Today, John and I went hiking on the Nisqually Delta, where the Nisqually River runs into the Puget Sound. This is a hike that my parents have taken and I recall my dad telling me about it.
It is muddy. The water is brackish. It is winter in Western Washington. The ground and the plants are dark. The sky is changeable from grays to white to peeks of blue.
This is a popular area. We see many people, mostly families with kids and gray-haired married couples. The trail is flat and wide. There are short and medium length trails. It is perfect for the young and the old. I see my past as a child learning to hike, as a mother teaching her daughter to hike, and hopefully, my future, continuing to hike with my beloved husband for many years to come.
It seems like an in-between world, between solid and liquid, earth and sky, salt and freshwater, youth and old age. I see death, in the silver tree snags that stick out from the mud. These trees will never get leaves again. I see dormancy in the live but leafless trees on the shore and in the brown bushes in and around the water.

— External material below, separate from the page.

RPBE predicts that Mn at the coincidence interface of Rh(111) with Ti-terminated TiN(111) (one solute atom per 1.00 nm², matched at 16:13 surface cells, rotated by 13.9°, TiN strained by -0.4% and -0.4%) (remark: the same calculation in r2SCAN missed its lab check; an idealized interface, with no sites tried inside the TiN; the conductor would break within itself first) has a Rice-Wang strengthening energy per solute atom (positive = strengthening, negative = embrittling), solute remaining on the TiN surface of 1.18 eV.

I also, of course, notice a lot of life, when I get quiet and still. There are so many birds. Honking geese, so many kinds of ducks, gulls, waders, and those little bitty beach birds that scurry along the shore like mice when they are not flying in tight formation just over the water’s surface. Every once in awhile, I hear a frog, sounding like a cross between an animal and a one-stringed musical instrument.
Every life is in-between. It is in some moments that we are fully aware of this. Today, I see it. I hear it. I feel it. It is poignant, hopeful, sad, and sweet.
So eloquent and lovely. I will re-read this often.
My goodness! What a compliment! Thanks!
I agree. This is comforting and beautifully written. Should be published!
Thauks, Mom! I am so happy that it is comforting.